George Kidega says he is writing a book that

George Kidega says he is writing a book that will create solutions to present today’s societal moral problems. The retired head teacher says teaching is a profession one does not retire from entirely. PHOTO BY Polycap Kalokwera 

By POLYCAP KALOKWERA

George Kidega has had an illustrious career in teaching that even in retirement, he still enjoys teaching. Despite talking about it with nostalgia, teaching was not the 82-year-old’s first love. His dream was to become a district data clerk. Fate in the form of passing an interview was to lead him to the profession he retired from 34 years ago.
“Teaching is a profession you cannot retire from. You will always be motivated to right wrong things happening around you. That is what I am currently doing though it may not involve the use of chalk,” Kidega says.
And so Kidega, a resident of Bugatira Village in Gulu District, says besides embarking on community development activities in his retirement, he has ventured into creative writing.
“I am retired from classroom teaching and now dedicated to teaching the society I live in and the world at large through the book I am writing,” he said.
A lot of things have gone wrong in our society such as unbecoming behaviour of children, systems and leadership that has lost focus.
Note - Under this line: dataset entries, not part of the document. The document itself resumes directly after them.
Simulation summary

We ran ωB97M-V/SMD//B3LYP-D4 with no outer waters on the [Ta(SO4)(OH)3(H2O)2] species in an aqueous medium (distorted octahedral, singlet, ligand bound by 1 sulfuryl O; ligand, in any protonation state: sulfate) and found that its Wiberg bond order from Ta to the ligand's sulfuryl O is 0.67, its smallest Ta–O(hydroxide) Wiberg bond index (WBI) is 1.00, its highest WBI among the Ta–OH bonds is 1.03, its lowest Ta–OH2 Wiberg bond index is 0.33 and its maximum tantalum–water bond order (Wiberg) is 0.37.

With DFT (r2SCAN), we obtain for MgNi7 (Fm-3m) ((001) biaxial strain, ε = +1%) (remark: doubtful) a net spin moment of 0.5 μB/atom. With DFT (r2SCAN), we obtain for Pd3Fe (I4/mmm) a net spin moment of 1.0 μB/atom. In the lab, Pd3Fe (Cu3Au type, Pm-3m) shows a saturation moment per atom of 1 μB (approximate value). Calculations on Fe5Si7 (I4mm) (-3% biaxial strain in the (001) plane, other dimensions held) with DFT-PBEsol yield a net spin moment of 0.1 μB/atom. Calculations on TiReS3Se (R3m) with optB88-vdW yield a net spin moment of 0.1 μB/atom. With LAK, we obtain for VCsAs2O7 (C2) ((010) biaxial strain, ε = +3%) a net spin moment of 0.2 μB/atom. With DFT-PBEsol, we obtain for MnCo2Si (Fm-3m) (on the lattice of MnRh2Si) a net spin moment of 1.3 μB/atom. Measurements on unstrained MnCo2Si (Fm-3m) find a saturation moment per atom of 1.27 μB. Calculations on CsTiSe2 (C2/c) (-3% biaxial strain in the (100) plane, other dimensions held) with hybrid DFT (HSE06) yield a net spin moment of 0.2 μB/atom. With DFT-PBEsol, we obtain for V5MgO12 (C2) (uniaxial [100] strain of +2%, laterally clamped) a net spin moment of 0.2 μB/atom. Calculations on Mn2FeRh2CoAl2 (P-4m2) with DFT (r2SCAN) yield a net spin moment of 1.4 μB/atom. With DFT (r2SCAN), we obtain for Re2FeBa4O12 (C2/m) a net spin moment of 0.2 μB/atom. Calculations on UPAs (P4/nmm) with DFT-PBEsol yield a net spin moment of 0.4 μB/atom. With WC, we obtain for VS (P63mc) (+−+− spin arrangement) a net spin moment of 0.0 μB/atom. Calculations on CuMgLi2F6 (P4/mmm) with r2SCAN+D3(BJ) yield a net spin moment of 0.1 μB/atom. Calculations on Ni7Pt5 (C222) with DFT-PBEsol yield a net spin moment of 0.5 μB/atom. Calculations on TaCo (Pm-3m) with hybrid DFT (HSE06) (remark: not the ground state) yield a net spin moment of 1.0 μB/atom. Calculations on Ni7V (Fm-3m) with PBEsol+SOC yield a net spin moment of 0.2 μB/atom. Calculations on FeMnNbSc (P42/mmc) with DFT-PBEsol yield a net spin moment of 0.1 μB/atom. With OFR2, we obtain for TaOsAgO6 (P312) (+1% biaxial strain in the (0001) plane) a net spin moment of 0.2 μB/atom. With DFT (r2SCAN), we obtain for Fe3CoSi4 (R3) a net spin moment of 0.4 μB/atom. Calculations on MnSe (P-3m1) ((0001) biaxial strain, ε = +2%) with rev-vdW-DF2 (remark: doubtful: it relaxed to a cell whose proportions differ from the given one's by over 8%) yield a net spin moment of 0.0 μB/atom. With DFT (r2SCAN), we obtain for AlCu4Ni2 (R3m) ((0001) biaxial strain, ε = -2.4%) a net spin moment of 0.1 μB/atom. Calculations on Ba2SrFeS6 (I4/m) with OFR2 yield a net spin moment of 0.4 μB/atom. Calculations on MoTiSSe3 (Pm) (on the lattice of HfTiSSe3) with r2SCAN+rVV10 yield a net spin moment of 0.3 μB/atom. Calculations on Co4FeTa (F-43m) (keeping the HfFeCo4 lattice) with DFT (r2SCAN) yield a net spin moment of 1.5 μB/atom. Calculations on L21 AlCo2Mn (ε_biax = +1.6% in the (110) plane, all other strains zero) with DFT (r2SCAN) yield a net spin moment of 1.0 μB/atom. Experiment gives unstrained AlCo2Mn (Fm-3m) a saturation moment per atom of 1 μB. Calculations on CdPu3 (P4mm) with rev-vdW-DF2 yield a net spin moment of 0.0 μB/atom. With OFR2, we obtain for Mn2Ni5Sb (I4/mmm) a net spin moment of 0.0 μB/atom. With rSCAN, we obtain for InRh2Cr (I4/mmm) a net spin moment of 0.0 μB/atom. Calculations on MnSeSN3Cl2 (P-1) with LAK yield a net spin moment of 0.2 μB/atom. With DFT-PBEsol, we obtain for CrNa3H6 (C2/m) ((001) biaxial strain, ε = -1.5%) a net spin moment of 0.3 μB/atom. With BLYP, we obtain for CrRhTlO6 (P312) (remark: doubtful) a net spin moment of 0.0 μB/atom. Calculations on PdCuNi5Ir (Immm) with SOGGA (remark: doubtful) yield a net spin moment of 0.3 μB/atom.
First-principles data

HSE06 hybrid DFT predicts that Sr₂AuSb (space group #123) (remark: doubtful: it includes the strain energy of another functional's geometry) has a relative total energy (Fm3̄m phase taken as zero) of 83.04 meV per atom.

HSE12 run on cubic Zn₂AgAu [Fm3̄m] finished: C44 = 64.07 GPa, ν_VRH = 0.375
PET-MAD-S 1.6 (machine-learned potential) run on CSi4 [I-4m2] finished: volume per atom = 16 A^3/atom
PBEsol run on monoclinic MoP₂ [C2/m] finished: volume per atom = 14 A^3/atom
r²SCAN run on orthorhombic NiFe₇ [Pmmm], -2.25% equibiaxial strain in (001), other strain components zero finished: average nearest-neighbor distance = 2.419 angstrom, smallest first-neighbour distance of nickel = 2.419 angstrom, first-shell Ni bond distance (max.) = 2.453 angstrom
Simulation summary

With PBEsol, we obtain for PdNi4 in I4/mmm a N(E) within ~0.2 eV of E_F of 1.649 states/eV per atom, a spin polarization ratio near the Fermi energy of -76.67 %, a G_H of 94.11 GPa, a Hill Young's modulus E_H of 247.3 GPa, an elastic tensor component C11 of 361.2 GPa and an elastic tensor component C12 of 122.3 GPa.
With PBEsol, we obtain for tetragonal Hf4Zr3C2N5 in I4mm a compression modulus of 269 GPa.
Formula  Space group  System  experiment  Theory  Remark  Net magnetic moment [μB per atom]
orthorhombic Co5Ge6HfNi  Cmm2  at 10 gigapascals  -  PBEsol  -  0.02
tetragonal B2FeNi  I-4m2  -  -  PBE  -  0.27
cubic Mn3Pt  Pm-3m  -  -  PBEsol  -  0.47
hexagonal MoSe8V2W  P-6m2  -  -  rev-vdW-DF2  -  0.14
BaNi2P2O8  R-3  +0.5% biaxial strain in the (10-10) plane  -  PBEsol  -  0.00
rhombohedral KS2Ti  R-3m  +3% (11-20) biaxial strain, out-of-plane dimension fixed  -  PBEsol  -  0.25
tetragonal Co2Fe2N  P4/mmm  -3.6% (001) biaxial strain  -  LAK  -  1.79
tetragonal BiCeCl2Se2  P4mm  -  -  PBE+D3(BJ)  -  0.15
MnNiP2S6  -  isolated sheet  -  PBE  -  0.70
2H-AgNiO2  P63/mmc  -  -  RPBE  -  0.25
Co  Fm-3m  -1.5% uniaxial strain along [110]  unstrained Co (close-packed cubic, Fm-3m): saturation moment per atom 1.7 μB  optB88-vdW  -  1.59
rhombohedral MoSe6TaV2  R3  -  -  PBE  doubtful  0.28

Simulation summary

Q: What does SevenNet-0 (machine-learned potential) give for YFeOSe2 [C2/m]?
A: The bulk modulus B_0 is 90 GPa.

Task: estimate the GGA-PBEsol result for NiPt5Cu4Ga2 [C2/m].
Answer: bulk modulus B_0 216 GPa

Task: estimate the GGA-PBEsol result for ZnHg2SeTe2 [P3m1].
Answer: bulk modulus B_0 47 GPa

Task: estimate the GGA-PBEsol result for Cu2B2STeSe2 [C2].
Answer: bulk modulus B_0 100 GPa

Task: estimate the MACE-MPA-0 (machine-learned potential) result for Ta4Nb4Ni3Pd [I4mm].
Answer: bulk modulus B_0 193 GPa

Task: estimate the GGA-PBEsol result for BaLaCu4 [P6/mmm].
Answer: bulk modulus B_0 56 GPa

Task: estimate the SevenNet-0 (machine-learned potential) result for Ta2WIr [Fm-3m].
Answer: bulk modulus B_0 261 GPa

Q: What does MACE-MPA-0 (machine-learned potential) give for Sr4MgAg [P4/mmm]?
A: The bulk modulus B_0 is 18 GPa.

Q: What does GGA-PBEsol give for Zr3TiSi4 [Cm] (remark: doubtful: it relaxed to a cell whose proportions differ from the given one's by over 8%)?
A: The bulk modulus B_0 is 151 GPa.

Task: estimate the HSE result for NaLiSn2I6 [R3].
Answer: bulk modulus B_0 8 GPa

Q: What does HSE give for Y2ZrC3 [I4/mmm]?
A: The bulk modulus B_0 is 153 GPa.

Q: What does GGA-PBEsol give for KLi2SbSe2S2 [Fmm2]?
A: The bulk modulus B_0 is 24 GPa.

crystal  symmetry  system  theory  50% thermal conductivity accumulation frequency [1/cm]  90% thermal conductivity accumulation frequency [1/cm]
CoGeTe3  R-3  at 600 K  r²SCAN+rVV10  35  73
Calculated properties

When Sn substituting for Mg (next to 4 Mg and 12 Zn) in Mg3TiZn8 [P3m1] (1 in 9) is calculated with DFT-r2SCAN, the lattice constant a is 5.109 Å, the lattice constant c is 8.381 Å, the mean distance from the doped site to its 16 nearest neighbours is 3.087 Å and the change in volume per atom is 1.076 %. We ran DFT-r2SCAN on SiSn [I-4m2] and found that its lattice constant a is 4.233 Å and its lattice constant c is 30.22 Å. We ran DFT-PBEsol on Pt7Ag2 [P-31m] and found that its lattice constant a is 4.792 Å and its lattice constant c is 6.914 Å. When I replacing Se (I_Se) in tetragonal CdZn4S4Se [I-4m2, #119] (1 in 5) is calculated with DFT-r2SCAN, the lattice constant a is 3.927 Å, the lattice constant c is 28.16 Å, the mean distance from the doped site to its 4 nearest neighbours is 2.768 Å and the change in volume per atom is 2.125 %. We ran DFT-HSE06 on ilmenite-type CaSnO3 and found that its lattice constant a is 5.492 Å, its lattice constant c is 15.33 Å, its density is 5.145 g/cm³, its mean distance to the nearest neighbour is 2.098 Å and its shortest distance between two atoms is 2.050 Å. Experiment gives it a = 5.487, c = 15.287 Å (diffraction). Experiment gives CaSnO3 (perovskite type, Pnma) a density of 5.572 g/cm³ (X-ray cell volume). When Ce replacing Ba (Ce_Ba) in orthorhombic barium titanium oxide BaTiO3 [Amm2, #38] (1 in 6) is calculated with DFT-PBEsol, the lattice constant a is 3.954 Å, the lattice constant b is 5.593 Å, the lattice constant c is 5.597 Å, the mean distance from the doped site to its 12 nearest neighbours is 2.720 Å and the change in volume per atom is -2.412 %. We ran DFT-r2SCAN on As replacing Te (As_Te) (site 4 of 8) in monoclinic ordered Mg0.375Cd0.625Te [Pm, #6] (1 in 16) and found that its lattice constant a is 7.907 Å, its lattice constant b is 4.599 Å, its lattice constant c is 15.28 Å, its mean distance from the doped site to its 4 nearest neighbours is 2.591 Å and its change in volume per atom is -1.498 %. We ran DFT-r2SCAN on rhombohedral lanthanum titanium oxide LaTiO3 [R-3c, #167] and found that its lattice constant a is 5.606 Å and its lattice constant c is 13.49 Å. We ran DFT-r2SCAN on Ga replacing Hg (Ga_Hg) (site 2 of 2) in monoclinic ordered Cd0.2Hg0.8Te [Cm, #8] (1 in 12) and found that its lattice constant a is 8.013 Å, its lattice constant b is 23.11 Å, its lattice constant c is 4.669 Å, its mean distance from the doped site to its 4 nearest neighbours is 2.696 Å and its change in volume per atom is -0.303 %. When SrPd2Al [R-3m] is calculated with DFT-r2SCAN, the lattice constant a is 4.347 Å and the lattice constant c is 16.22 Å. When C substituting for N (next to 6 Ta) in Ta3MoN2 [P3m1] (1 in 8) is calculated with DFT-r2SCAN, the lattice constant a is 3.083 Å, the lattice constant c is 9.586 Å, the mean distance from the doped site to its 6 nearest neighbours is 2.162 Å and the change in volume per atom is 0.499 %. We ran DFT-r2SCAN on Hf replacing Zr (Hf_Zr) in cubic barium scandium zirconium oxide Ba2ScZrO6 [Fm-3m, #225] (1 in 4) and found that its lattice constant a is 8.383 Å, its mean distance from the doped site to its 6 nearest neighbours is 2.081 Å and its change in volume per atom is -0.237 %.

Substitutional P on the N site in WZrN (P4/nmm) (substitution level 1/8) was studied in MS0 (remark: doubtful: it includes the strain energy of another functional's geometry), where its substitution energy equals 1.62 eV.
Substitutional Mo on the W site (next to 2 Se and 4 Te) in a sheet of W₂SeTe₃ (substitution level 1/12) was studied in r2SCAN+rVV10+SOC (remark: doubtful: it includes the strain energy of another functional's geometry), where its substitution energy equals -0.70 eV.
Computed values

With PBEsol, we obtain for Zn4InGaO7 (P63/mmc) (+3% uniaxial strain along [1-100], other dimensions held) (remark: doubtful) an average high-frequency dielectric constant of 4.917 and a static refractive index n(0) averaged over directions of 2.217. Calculations on BaSe₄W (I4₁/amd, #141) (biaxially strained by +2% in the (001) plane) with r2SCAN yield an average high-frequency dielectric constant of 4.793 and a static refractive index n(0) averaged over directions of 2.189.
{"compound": "orthorhombic LiO", "space_group": "No. 71", "method": "vdW-DF2", "volume [A^3/atom]": 9.0, "experiment": "LiO (P63/mmc): volume = 8.37 Å³/atom (diffraction)"}
{"compound": "hexagonal Al₃NP₂", "space_group": "No. 186", "system": "at 5 GPa", "method": "HSE06 hybrid DFT", "volume [A^3/atom]": 16.1}
{"compound": "monoclinic Cd₂K₂OSe₂", "space_group": "No. 12", "system": "+1.5% (010) biaxial strain", "method": "MS-PBEl", "volume [A^3/atom]": 27.6}
{"compound": "trigonal Sn₂ZrS₅Se", "space_group": "No. 156", "system": "+0.8% (0001) biaxial strain", "method": "SCAN+rVV10", "volume [A^3/atom]": 23.8}
{"compound": "tetragonal CuRbCs₄O₂Te", "space_group": "No. 123", "method": "HSE06 hybrid DFT", "volume [A^3/atom]": 37.1}
{"compound": "cubic PdIn₇Au₄", "space_group": "No. 215", "method": "HSE06 hybrid DFT", "volume [A^3/atom]": 23.0}
{"compound": "HfTiO4", "space_group": "I-4m2", "method": "MS-PBEl", "volume [A^3/atom]": 12.9}
{"compound": "rhombohedral Sn₂Pb₃SeTe₄", "space_group": "No. 166", "system": "-0.8% (112̄0) biaxial strain", "method": "DFT (PBEsol)", "volume [A^3/atom]": 31.1}
{"compound": "trigonal Ga₂In₂STe₃", "space_group": "No. 156", "system": "+3% (0001) biaxial strain", "method": "DFT-LDA", "volume [A^3/atom]": 30.5}
{"compound": "tetragonal PbSr₄Se₅", "space_group": "No. 87", "method": "DFT (PBEsol)", "volume [A^3/atom]": 29.5}
{"compound": "orthorhombic Ga₃NiLa₂", "space_group": "No. 25", "method": "r2SCAN meta-GGA", "volume [A^3/atom]": 22.6}
{"compound": "cubic Ni₅Nb", "space_group": "No. 216", "system": "at 2 GPa", "method": "r2SCAN meta-GGA", "volume [A^3/atom]": 11.5}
Calculated properties

| formula | symmetry | system | functional | cell volume per atom [Å3/atom] | experiment |
|---|---|---|---|---|---|
| SrGeS2 | R-3m | - | PET-OMat-S (machine-learned potential) | 24.2 | - |
| Ir3Au | Cmmm | - | r²SCAN+SOC | 14.9 | - |
| LuIr | P63/mmc | +2.4% uniaxial strain along [0001] | PBEsol | 21.1 | unstrained LuIr (Pm-3m): volume 18.50 Å³/atom (diffraction) |
| Ag3Al | Pmm2 | - | r2SCAN | 16.7 | - |
| Al6Si5 | R-3c | -0.8% biaxial strain parallel to (0001) | r2SCAN | 19.0 | - |
| BaSrBi2O2Te3 | Cm | - | HSE12s | 29.8 | - |
| Zr3Ti3Sn2P | P-62m | - | PBEsol | 18.8 | - |
| LaGa2Ge2 | I4/mmm | - | r2SCAN | 21.2 | - |
| LaMoN3 | P2_1/m | - | PET-OMAD-S (machine-learned potential) | 16.9 | - |
| Nb3Sb | Pm-3n | +2.4% biaxial strain parallel to (110) | r²SCAN+SOC | 18.9 | unstrained Nb3Sb (Pm-3n): volume 18.24 Å³/atom (diffraction) |
| La3Au3Bi2SbH3 | R3 | - | LDA | 20.4 | - |
| KC2N2Br | C2/m | - | AM05 | 25.8 | - |
| Rb2CaThO4 | P2/m | +1.2% biaxial strain in the (010) plane | MS1 | 19.1 | - |
| ordered Ag2Si0.5Ge0.5O3 | Cm | - | MACE-MPA-0 (machine-learned potential) | 14.4 | - |
| YNi2Si2 | I4/mmm | -2% biaxial strain parallel to (110) | r²SCAN+SOC | 14.5 | unstrained YNi2Si2 (I4/mmm): volume 14.97 Å³/atom (diffraction) |
| ordered Ga0.25Al0.75As0.75Sb0.25 | P3m1 | +2.4% biaxial strain parallel to (0001) | PET-MAD-S 1.6 (machine-learned potential) | 25.5 | - |
| LiRuF6 | P312 | +2% biaxial strain in the (11-20) plane | PBEsol | 12.5 | - |
| tungsten trioxide | Im-3 | - | r2SCAN | 13.0 | WO3 (P21/c): volume 13.22 Å³/atom (diffraction) |
| sodium selenoantimonate | I-42m | - | PBEsol | 32.5 | Na3SbSe4 (I-43m): volume 26.38 Å³/atom (diffraction) |
| ordered Mg0.5Zn0.5Zr2 | P4/mmm | - | HSE06 | 22.0 | - |
| LaPt2Ag3 | P6/mmm | - | HSE03+SOC | 20.1 | - |
| TaNbC | P-1 | - | vdW-DF2 | 14.8 | - |
| MoSi2-type Au2Al | I4/mmm | - | PBEsol | 16.1 | - |
| LaLu2In | P4/mmm | - | HSE12s | 30.5 | - |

These and many more will be addressed in Kidega’s book.
“My books will provide answers to the outcry of the society and redirect it with guidance from a professional teacher,” he says.
Born in 1936, Kidega, a teacher of Mathematics and English, started his education journey from Gulu Primary School from 1948 to 1955. He joined Gulu High School and attained his Junior Leaving Certificate in 1957.
“I later joined Kololo High School in 1958 and left in 1959 when I passed an interview for a government scholarship for a course in education,” Kidega said.
Kidega thus joined Boro Boro Primary Teacher’s College in 1960 and attained a Grade II certificate to teach all the core four subjects of English, Science, Mathematics and Social Studies.
“During our time, a teacher would be posted to a school immediately after they graduate from the college,” he said.
The students who would enroll for the teaching course during their time would be top performers unlike today, where he says, most enroll as a last option. He adds that teachers today are not even proud of their career or motivated to help their students get a bright future by excelling academically. “Many teachers today do not want to identify themselves because they do not lead respected lives that society honours,” Kidega said. Some have chosen to put their efforts in moonlighting jobs such as riding boda bodas and only come to class as visitors,” he adds.

Achievements
A former head teacher of Purongo Hill Primary School and Pakwelo Primary School, Kidega said his greatest achievement can be traced back to 1969 when he became the head teacher.
“We never had school uniform back in our days, a student would dress in any way they liked. I introduced school uniform and built four new classrooms and teacher houses in just one year of being appointed head teacher of Purongo Hill Primary School,” he recalls.
But he does not attribute the achievements to his own might but cooperation from both teachers and parents. “Many head teachers now cannot create impact in the schools they are leading because both teachers and parents look at them as liabilities,” Kidega said.
Aside from work achievements, the 82-year-old says he was able to educate all his children and turn them into responsible people in society. In addition to his family are the many other lives he influenced as an educator during his life in school.

Hurdles
As a teacher, Kidega acknowledged that the insurgency in Uganda during the presidency of Idi Amin was his greatest setback. But in as far as the current education landscape is concerned, the retired head teacher faults universal primary and secondary education for hurting the education standards.
“The introduction of UPE and USE has done more harm than good to quality of education because it is centred on improving enrollment rather than effectiveness and efficiency,” says Kidega.
Kidega is currently the prime minister of Patiko Chiefdom. He worked as a teacher at Koch Kweyo Primary between 1964 to 1966 and later joined Purongo Hill Primary School in 1967 to 1968 where he was also appointed head teacher in 1969. He retired as a head teacher of Pakwelo Primary School in 1984 having served for 20 years in primary education.
He later became a tutor at Alero Primary Teachers’ College from 1985 to 1986 and later joined Gulu Primary Teachers’ College from 1987 to 1992.

Brief bio
Born in 1936, Kidega, a teacher of Mathematics and English, started his education journey from Gulu Primary School from 1948 to 1955. He joined Gulu High School and attained his Junior Leaving Certificate in 1957. He joined Kololo High School in 1958 and left in 1959 for Boro Boro Primary Teacher’s College in 1960 where he attained a Grade II certificate to teach all the core four subjects of English, Science, Mathematics and Social Studies. He worked as a teacher at Koch Kweyo Primary between 1964 and 1966 and later joined Purongo Hill Primary School in 1967 to 1968 where he was also appointed head teacher in 1969. He retired as a head teacher of Pakwelo Primary School in 1984 having served for 20 years in primary education. He later became a tutor at Alero Primary Teachers’ College from 1985 to 1986 and later joined Gulu Primary Teachers’ College from 1987 to 1992. Kidega is currently the prime minister of Patiko Chiefdom.